- _PROBLEM TO SOLVE_:
Using the article below on the exhibit of modern Japanese art, answer these questions, numbering your answers the same way.
1. What three kinds of works will the exhibit feature?
2. Who is curating the event at HoMA?
3. What are the four themes of the modern period within the exhibit?
== GIVEN TEXT ==
A new exhibit at the Honolulu Museum of Art explores an era of Japan that showed how art responded to social change.

“Transformation: Modern Japanese Art” will feature paintings, ceramics and lacquerware produced between the 1870s and 1950s.

Japan had sealed its borders from the rest of the world for more than 200 years during the Edo period.

Shawn Eichman, who is curating the event at HoMA, told HPR about the modernity that came with Japan's shift from the Tokugawa shogunate to the Meiji government nearly two centuries ago.

“In the 1850s, Japan opened to the rest of the world, and the last shogunate came to an end and the Meiji emperor was restored to power,” Eichman said. “At the time Japan found itself in a position where it needed to modernize to become part of the international community and develop a new identity for itself."

The four themes of the modern period within the exhibit include “Modernity and Nostalgia,” “Art Education,” “National Standards” and "Continental Influence.”
===
== EXERCISE DATA ==
["Si", 0.3735, 0.6254, 0.0369], ["Si", 0.6281, 0.3801, 0.0417], ["Si", 0.8633, 0.1216, 0.0416], ["Si", 0.6234, 0.8653, 0.0431], ["Si", 0.8838, 0.6273, 0.0431], ["Si", 0.9606, 0.2668, 0.9988], ["Si", 0.2762, 0.985, 0.005], ["Si", 0.9834, 0.7751, 0.9995], ["Si", 0.2695, 0.4671, 0.9989], ["Si", 0.4821, 0.2641, 0.0048], ["Si", 0.7613, 0.9679, 0.9998], ["Si", 0.4825, 0.7759, 0.9948], ["Si", 0.7743, 0.4908, 0.0011], ["O", 0.5373, 0.8311, 0.7691], ["Hf", 0.3804, 0.8766, 0.51], ["Hf", 0.3644, 0.3657, 0.5146], ["O", 0.4554, 0.4735, 0.4744], ["Hf", 0.079, 0.6079, 0.5057], ["Hf", 0.7054, 0.5032, 0.8155], ["O", 0.3053, 0.9977, 0.5448], ["O", 0.0304, 0.4145, 0.6209], ["O", 0.59, 0.169, 0.7278], ["Hf", 0.922, 0.1875, 0.8963], ["Si", 0.3192, 0.4852, 0.9076], ["O", 0.2008, 0.4845, 0.5233], ["O", 0.8726, 0.8724, 0.9865], ["O", 0.1262, 0.1207, 0.4417], ["O", 0.7498, 0.6692, 0.7894], ["O", 0.1887, 0.3044, 0.7201], ["O", 0.0836, 0.6229, 0.8577], ["O", 0.64, 0.6029, 0.4441], ["O", 0.539, 0.7518, 0.947], ["Hf", 0.692, 0.6795, 0.913], ["Hf", 0.1503, 0.7503, 0.6297], ["O", 0.1319, 0.5348, 0.7839], ["Hf", 0.6607, 0.6051, 0.6679], ["Hf", 0.2212, 0.0964, 0.5893], ["O", 0.3765, 0.8826, 0.9875], ["O", 0.2485, 0.9247, 0.6306], ["O", 0.5431, 0.5219, 0.7823], ["O", 0.6875, 0.9967, 0.9562], ["O", 0.0572, 0.027, 0.5716], ["O", 0.9844, 0.7456, 0.607], ["Si", 0.2548, 0.2709, 0.6757], ["O", 0.8018, 0.566, 0.7079], ["O", 0.2719, 0.1507, 0.8642], ["O", 0.8503, 0.7513, 0.8939], ["Hf", 0.1641, 0.7156, 0.8026], ["O", 0.1375, 0.6422, 0.6764], ["Hf", 0.4649, 0.3688, 0.6358], ["O", 0.0866, 0.0593, 0.7706], ["O", 0.7495, 0.3581, 0.4707], ["O", 0.3499, 0.0615, 0.7694], ["Hf", 0.8235, 0.6672, 0.5845], ["O", 0.9587, 0.9809, 0.4777], ["O", 0.3586, 0.7328, 0.6436], ["O", 0.8061, 0.8601, 0.5629], ["Hf", 0.2121, 0.1878, 0.7698], ["O", 0.8409, 0.9106, 0.8078], ["O", 0.3833, 0.2967, 0.7881], ["Hf", 0.6726, 0.9297, 0.6053], ["O", 0.2237, 0.0573, 0.9634], ["O", 0.2919, 0.2693, 0.4701], ["O", 0.5974, 0.3922, 0.6861], ["O", 0.5454, 0.6796, 0.706], ["O", 0.984, 0.1955, 0.9546], ["O", 0.402, 0.2615, 0.6877], ["O", 0.4081, 0.1771, 0.6041], ["Si", 0.3872, 0.882, 0.6477], ["Hf", 0.9129, 0.4381, 0.6666], ["O", 0.8674, 0.3804, 0.9857], ["Hf", 0.0641, 0.435, 0.8383], ["O", 0.5273, 0.5437, 0.6283], ["O", 0.6996, 0.7481, 0.6289], ["O", 0.7294, 0.5704, 0.9606], ["O", 0.269, 0.4006, 0.6475], ["Hf", 0.404, 0.7858, 0.8825], ["Hf", 0.4985, 0.0075, 0.7459], ["O", 0.7379, 0.15, 0.892], ["O", 0.5313, 0.1878, 0.8617], ["O",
===
- _RESPONSE AREA_:
1. Paintings, ceramics and lacquerware.
2. Shawn Eichman.
3. “Modernity and Nostalgia,” “Art Education,” “National Standards” and “Continental Influence.”